It’s probably not the most interesting topic to be an “expert about” but if you’re renovating a home, or painting a commercial property in hot, humid Queensland, knowing the right paint for humid environments will save you a fair bit of money over the years.
Driving through Innisfail not so long ago, I noticed the paint job on a shed. I could tell it wasn’t a particularly old paint job, definitely in the last five years, but it looked, well, shoddy – old before its time. The paint was ageing faster than it should and it wasn’t due to poor quality paint, but rather the heat and humidity up in the north. And it’s not just Far North Queensland, or even the Capricorn Coast, any Queensland property east of the range suffers to some extent from the climate.

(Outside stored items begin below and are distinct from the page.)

DFT results

| formula | symmetry | system | method | remark | result |
|---|---|---|---|---|---|
| La2WO6 | P21/c | neutral H interstitial, 36-atom cell | r²SCAN | - | total spin magnetic moment of the cell 1 Bohr magnetons; maximum spin magnetic moment on a single atom 0.397 Bohr magnetons |
| rhombohedral NRhTi₂(112̄0) | R3̄m | 8.7 Å film | MACE-MPA-0 (machine-learned potential) | - | surface energy γ 2.21 J/m2 |
| monoclinic F₂I₂O₆Sn | P2₁ | neutral I vacancy (site 2 of 2), 44-atom cell | r2SCAN+D3(BJ) | - | average outward breathing displacement of the defect's nearest neighbours -0.585 Å; largest displacement of a host atom 1.698 Å |
| trigonal CaO₆Ru₂ | P3̄1m | - | GGA-PBEsol | - | cell length a 5.202 Å; cell length c 4.761 Å; mass density 5.034 g/cc; nearest-neighbor distance averaged over all atoms 1.977 Å; average nearest-neighbor distance around O (CN = 2) 1.925 Å |
| trigonal In₃Rh₂(0001) | P3̄m1 | 10.9 Å film | GGA-PBEsol | - | surface energy γ 1.06 J/m2 |
| SrCuBiSe3 | P21/m | (010) surface, 6.1 Å film | r²SCAN | - | E_vac − E_CBM 3.63 eV |
| MgO₄Ru | - | thin (001)-oriented layer, about 8 Å thick ({101} on the underlying tetragonal axes) | r²SCAN | - | calculated band gap 0.00 eV |
| tetragonal lead diselenide | I4/mcm | substitutional C impurity at the Se site, 6.25% C | revPBE0 | doubtful: the moment doesn't fit the electron count, so bands are partly filled on this k-mesh | total spin magnetic moment of the cell 0.750 Bohr magnetons; maximum spin magnetic moment on a single atom 0.179 Bohr magnetons |
| Y3PtAu2In3 | P-62m | (10-10) surface, 19.9 Å film | r2SCAN+SOC | doubtful | average DOS within approximately ±0.2 eV of the Fermi level 0.559 states/eV per atom |
| monoclinic CuS₃SrY | P2₁/m | - | r2SCAN+D3(BJ) | doubtful: it includes the strain energy of another functional's geometry | ΔE_f -2.02 eV/atom |
| hexagonal AlGdNi | P6̄2m | - | GGA-PBEsol | - | calculated band gap 0.00 eV |
| monoclinic BaBi₂CaLi₂ | C2/m | - | r²SCAN | - | V/N 29.5 Å³/atom |
| YAg2GaAl | P4/nmm | - | optB88-vdW | - | average DOS within approximately ±0.2 eV of the Fermi level 0.547 states/eV per atom |
| Nb2CSSe | - | neutral Se vacancy in a sheet, 35-atom cell | r2SCAN+rVV10+SOC | - | average DOS within approximately ±0.4 eV of the Fermi level 0.289 states/eV per atom |
| monoclinic GeInS₃ | C2/m | two-dimensional structure, 1 layer | HSE06+D3(BJ) | - | calculated band gap 1.74 eV |
| T′-lanthanum cuprate | - | substitutional Se impurity at the Cu site, 1 in 5 | GGA-PBEsol | - | average DOS within approximately ±0.4 eV of the Fermi level 0.197 states/eV per atom |
| Zr2TiC2 | C2/m | neutral Ti vacancy, 30-atom cell, from the pure elements | GGA-PBEsol | - | E_f 4.85 eV |
| orthorhombic AsBaF(110) | Cmcm | 8.5 Å film | GGA-PBEsol | doubtful | average DOS within approximately ±0.2 eV of the Fermi level 0.331 states/eV per atom |
| Rb2TiF5 | P4/mmm | Br substituting for F (2-fold site), 1 in 20 | HSE | - | total spin magnetic moment of the cell 4 Bohr magnetons; maximum spin magnetic moment on a single atom 0.765 Bohr magnetons |
| CdCl₂F₂Rb₂ | - | thin (100)-oriented layer, about 9 Å thick (on the ordered crystal's own axes), with Zn for the outermost Cd | HSE | - | E_vac − E_CBM 1.75 eV |
| orthorhombic Rh₂Ti | Pnma | - | PET-MAD-S 1.6 (machine-learned potential) | - | V/N 14.3 Å³/atom |
| trigonal InNi₈Sc₃ | P3m1 | neutral Ni vacancy (site 1 of 4), 36-atom cell | HSEsol | - | average DOS within approximately ±0.4 eV of the Fermi level 0.464 states/eV per atom |
| orthorhombic AgS₃ScSn(010) | Cmcm | 6.8 Å film | GAM | - | E_vac − E_CBM 3.37 eV |
| orthorhombic AuHS | Aem2 | two-dimensional structure, 1 layer | optB88-vdW | - | calculated band gap 2.19 eV |
| tetragonal AuBaMg₂Pt | I4mm | neutral C interstitial defect, 25-atom cell, from the pure elements | DFT-LDA | doubtful: it includes the strain energy of another functional's geometry | E_f 1.86 eV |
| LaAg4Al2 | - | (100) film, about 10 Å thick (on the ordered crystal's own axes) | MS-B86bl | - | E_vac − E_F 3.70 eV |
| Sc2O | P-3m1 | (11-20) surface, 4.8 Å film | GGA-PBEsol | - | average DOS within approximately ±0.2 eV of the Fermi level 1.247 states/eV per atom |
| tetragonal CdS₂Se₂Zn₃ | P4̄m2 | substitutional N impurity at the S site, 1 in 8 | r²SCAN | - | cell length a 3.926 Å; cell length c 11.33 Å; average bond length at the dopant site (4 nearest neighbors) 2.065 Å; relative change in volume per atom -3.103 % |
| tetragonal AlPd₄Sr₂Zn₃ | P4̄m2 | neutral Pd vacancy (site 1 of 3), 30-atom cell | MGGAC | - | average DOS within approximately ±0.4 eV of the Fermi level 0.391 states/eV per atom |
| tetragonal GeNi₁₄V | P4/mmm | neutral Ge antisite on the Ni site (site 4 of 5), 32-atom cell | HSE | - | total spin magnetic moment of the cell 13.37 Bohr magnetons; maximum spin magnetic moment on a single atom 1.161 Bohr magnetons |
| TaNb2Ag6 | R-3m | - | DFT-LDA | doubtful: it includes the strain energy of another functional's geometry | ΔE_mix vs. P6/mmm NbAg₂ and P6/mmm TaAg₂ -0.036 meV atom⁻¹ |
| tetragonal PdSr₂(100) | I4/mcm | 3.7 Å film | GGA-PBEsol | - | surface energy γ 0.62 J/m2 |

According to DFT-r2SCAN, TiMoN2 (Pmmn) (spin-orbit: if heavy) has a phonon-limited resistivity at 300 K along the best direction in r2SCAN, with any correction for spin-orbit coupling of 22.37 μΩ cm, a ratio of the highest to the lowest resistivity by direction in r2SCAN, with any correction for spin-orbit coupling of 1.33, a phonon-limited resistivity at 77 K by Ziman's formula in r2SCAN, with any correction for spin-orbit coupling of 1.55 μΩ cm, a rise of the phonon-limited resistivity with temperature at 300 K in r2SCAN, with any correction for spin-orbit coupling of 0.475 % per K, a Drude lifetime of the electrons at 300 K in r2SCAN, with any correction for spin-orbit coupling of 34.8 fs and a plasma energy in r2SCAN, with any correction for spin-orbit coupling of 2.30 eV. According to r2SCAN+U, RbTlCu2O2 (P-4m2) has a formation energy of -0.88 eV per atom. According to r2SCAN+rVV10, OS₄Zn₅ (I4̄) has a bulk modulus of 92 GPa. At the DFT-HSE06 level, As₄BrCa₂Pr₃ (R3̄m) (remark: 4f levels left out) shows a calculated band gap of 0.14 eV. At the DFT-r2SCAN level, the (100) surface of CoPaPb (F4̄3m) (no spin) (remark: may be polar) shows a surface energy of 1.28 J/m². At the strained cells' stresses (r2SCAN+rVV10) level, Hg2CdZnTe4 (I-42m) (temperature: 600, bands: hse06, carriers: holes, doping: 19) shows a longitudinal modulus, as AMSET was given it of 66 GPa. At the AMSET without the carriers' screening of phonons (r2SCAN's bands fitted to HSE06's, with spin-orbit coupling) level, CdNaSb (Pnma) (temperature: 900, bands: hse06, carriers: holes, doping: 19) shows a mobility of holes at 900 K by AMSET of 18 cm²/(V s), a mobility of holes at 900 K by AMSET along the second-best axis of 17 cm²/(V s), a share of polar phonons in the pure crystal's scattering of holes at 900 K of 95 %, a rate at which polar phonons scatter holes in the pure crystal at 900 K of 159.9 per ps, a mobility with 10¹⁹ holes per cm³ at 900 K by AMSET of 17 cm²/(V s) and a conductivity with 10¹⁹ holes per cm³ at 900 K by AMSET of 34 S/cm. According to DFT-HSE06, AgAuCu₂Dy₄Se₆Sr₄Te₆ (Pm) (remark: 4f levels left out) has a calculated least direct gap of 1.27 eV. At the r2SCAN with the gap of HSE06, with independent particles level, Be₂CN₄Si₃ (C2) shows a highest principal long-wave refractive index of 2.13 and an energy of the single oscillator that stands for its dispersion of 10.5 eV. At the strained cells' levels (r2SCAN, without spin-orbit coupling) level, GeHfIr₂Li₂SiTi (P4̄m2) (temperature: 900, bands: hse06, carriers: holes, doping: 19) shows a holes' deformation potential of 1.6 eV. According to DFT-r2SCAN, GeSc (Cmcm) has a density of 5.12 g/cm³, an energy above competing phases of -41 meV/atom, a cohesive energy of 4.85 eV/atom and a states at Fermi level of 0.47 per eV per atom. At the DFT-r2SCAN level, Br₂Cl₄Cs₂Sn (I4/mmm) shows a volume of 33.7 Å³ per atom. At the Boltzmann equation in r2SCAN+rVV10 level, GeTe₂Tl (P2₁/c) (temperature: 300) shows a mean lattice thermal conductivity in r2SCAN with dispersion forces at 300 K of 0.27 W/(m K), a lattice thermal conductivity in its worst direction at 300 K by the Boltzmann equation in r2SCAN of 0.22 W/(m K), a ratio of the best direction's lattice thermal conductivity to the worst's at 300 K by the Boltzmann equation in r2SCAN of 1.56, a mean width of the phonons, as a share of their frequency, at 300 K by the Boltzmann equation in r2SCAN of 5.31 % and a share of the lattice thermal conductivity that is tunnelling between modes at 300 K by the Boltzmann equation in r2SCAN of 37.53 %. At the r2SCAN+rVV10 level, GeTeTi (P4/nmm) shows a density of 7.14 g/cm³, a cohesive energy of 4.46 eV/atom and a states at Fermi level of 0.267 per eV per atom. At the DFT-r2SCAN level, the (201̄) surface of Cu₆LuO₂₂Ta₇ (C2) (remark: may be polar) shows a surface energy of 1.00 J/m². At the DFT-r2SCAN level, Ti2AlC MAX phase (P63/mmc) shows a product of λ and the phonons' mean square energy in r2SCAN, with any correction for spin-orbit coupling of 293 meV² and a logarithmic mean energy of the phonons that couple in r2SCAN, with any correction for spin-orbit coupling of 35.2 meV. According to r2SCAN+U, the (0001) surface of HgNiO₃ (R3̄) (no spin) has a surface energy of 0.44 J/m². At the DFT-r2SCAN level, the (310) surface of cubic Th3P4-type N₄Ti₃ shows a surface energy of 1.59 J/m². According to r2SCAN+rVV10, BCdNaS₃ (Cc) has a volume of 20.3 Å³ per atom. At the DFT-r2SCAN level, Be2SiO4 (I-42d) (temperature: 300) shows a lattice thermal conductivity along c at 300 K by the Boltzmann equation in r2SCAN of 84.30 W/(m K). At the r2SCAN+rVV10 level, Cl₄Ga₇Hf₈N₈S₂ (P3̄) shows a density of 7.52 g/cm³, an energy above competing phases of 80 meV/atom, a cohesive energy of 5.83 eV/atom and a states at Fermi level of 0.12 per eV per atom. At the r2SCAN+rVV10 level, the (010) surface of Br₂Cl₅Cs (P1̄) (remark: perhaps lowered by a distortion) shows a surface energy of 0.12 J/m². At the TASK level, BHO₂ (Pna2₁) shows a calculated band gap of 9.24 eV. At the DFT-r2SCAN level, Mn₂Pd₉Sc (P4/mmm) shows a density of 10.17 g/cm³, an energy above competing phases of 5 meV/atom, a cohesive energy of 4.48 eV/atom and a states at Fermi level of 0.71 per eV per atom.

I’ve been doing industrial painting my whole career. Before me, my dad and my grandad were painters. There’s probably literally paint in my blood. I’ve worked all over Australia on various projects but there’s nowhere quite like Queensland’s coastal strip for paint problems.
Mostly it’s about the right paint for humid environments
A property exposed to high levels of humidity and heat, undergoes expansion and retraction daily (especially a big metal shed!). If you use the wrong kind of paint, this can cause microscopic ‘cracks’ in the seal, leading to flaking paint, dulling of colours and an overall “shoddy” look. The best outdoor paint for hot, humid environments is acrylic latex paint, with UV protection and mould inhibitors added. These are usually a little more expensive than your run-of-the-mill acrylic paints, but what you spend now will prolong the life of the paint significantly, so you’re not paying for it all again in a few year’s time. An acrylic latex paint will usually last more than ten years in a humid environment while an oil-based paint may only last five.
But it’s also about the right painter
The atmospheric moisture also disrupts the way that paint adheres to the surface and can get “encased” between coats. This trapped water then expands in the heat and over time causes a “bubbling” effect in the paint. Which will in turn become cracking or flaking paint. A professional painter should know how to avoid these problems. They should understand the risks and be able to manage them as they complete the job.
And a bit about looking after your paint
In the dry years, dust accumulates on the surface of your paint. In humid years, debris can “stick” to it. In flood years, well, your paint job is going to take a proper beating, regardless of how well it was chosen and applied. But if it brings with it mould or other nasties, these need to be removed promptly. Leaving a layer of ‘grit’ on a painted surface leads to the paint breaking down prematurely. So, while it sounds like a less-than-desirable way to spend a day, plan to give your paintwork a good hose down at least once a year or more often in particularly unseasonable weather.